Membership and emptiness are decidable for context-free languages

Statement

For context-free languages, two basic problems are computable:

• Membership — does a given word belong to the language? Decided by the CYK algorithm.
• Emptiness — does the grammar generate any word at all?

(Universality and equivalence of context-free languages are, by contrast, undecidable.)

Both are stated as the uniform computability predicate for the context-free class CF: a single algorithm, uniform in the encoded grammar, that decides the problem across the whole class. ComputableMembership CF / ComputableEmptiness CF each bundle three obligations about the encoding contextFreeLanguageOf:

1. Adequacy — Characterizes CF contextFreeLanguageOf: the encoding’s range is exactly CF (every code denotes a context-free language, and every context-free language is denoted by some code).
2. Effectivity — MembershipSemiDecidable contextFreeLanguageOf: the relation w ∈ contextFreeLanguageOf c is recursively enumerable jointly in (c, w), so the encoding cannot smuggle the answer into the code.
3. The relevant decision is computable.

Without (1)–(2) a positive or negative result could be made vacuous by an adversarial encoding; together they make the statement a genuine fact about the class.

In Lean

• Membership: contextFree_computableMembership — ComputableMembership CF contextFreeLanguageOf.
• Emptiness: contextFree_computableEmptiness — ComputableEmptiness CF contextFreeLanguageOf.

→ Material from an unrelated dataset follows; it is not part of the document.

Machine-learning estimates, not calculations

Q: What does ML-estimated HSE give for As on Al's site next to Hf on Al's site in alpha-Al2O3 [R-3c] (remark: shallow levels aren't counted)?
A: The (1+/1-) CTL above the VBM is 5.29 eV.

Task: estimate the surrogate HSE result for the hafnium–magnesium complex (Hf_Sn–Mg_Sn) in rutile tin dioxide [P4_2/mnm] (remark: shallow levels aren't counted).
Answer: (1+/0) CTL above the VBM 0.44 eV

Adequacy is contextFreeLanguageOf_characterizes; the membership and emptiness deciders are a bitvector CYK table and a least-fixpoint computation of the productive nonterminals, respectively.

Proof idea

Membership: convert the grammar to Chomsky normal form (mathlib_cfg_of_cfg g |>.toCNF) and run CYK — a dynamic-programming table (cykBuildTable) over all substrings recording which nonterminals derive each substring, with the final check (cykMemCheck) asking whether the start symbol derives the whole word. Nonterminals are first injected into ℕ and nonterminal sets are encoded as bitvectors (Nat.testBit), so every table operation is shown Primrec; cf_membership_computable packages the result as a ComputablePred.

Emptiness: compute the productive nonterminals by iterating the monotone productiveStep operator g.rules.card times from productiveInit (productiveNTs) — enough iterations to reach the fixpoint — and report nonempty iff the start symbol is productive. encoded_cf_emptiness_decidable is the Decidable instance and encoded_cf_emptiness_computable the ComputablePred, both uniform in the encoded grammar.

Adequacy (contextFreeLanguageOf_characterizes): soundness is immediate — an EncodedCFG decodes to a CF_grammar (toCFGrammar), so its language is context-free. Completeness takes any context-free language, extracts a grammar with finitely many nonterminals (exists_fintype_nt), reindexes those nonterminals to Fin (n+1), and reads the grammar off as an EncodedCFG. The key lemma is that reindexing the nonterminals along an equivalence preserves the language (cf_language_eq_of_rename): a derivation pushes forward along the equivalence and pulls back along its inverse via the lifting machinery (lift_deri / sink_deri), and since a generated word is terminal-only the renaming is invisible on the language. Effectivity (MembershipSemiDecidable) is the CYK decider weakened to REPred via ComputablePred.to_re.

Keywords / also known as

context-free membership decidable, CYK algorithm Lean, CFG emptiness decidable, deciding context-free membership, Cocke–Younger–Kasami, context-free word problem, type-2 decidability.

Formalized in Lean 4 with Mathlib, in Langlib.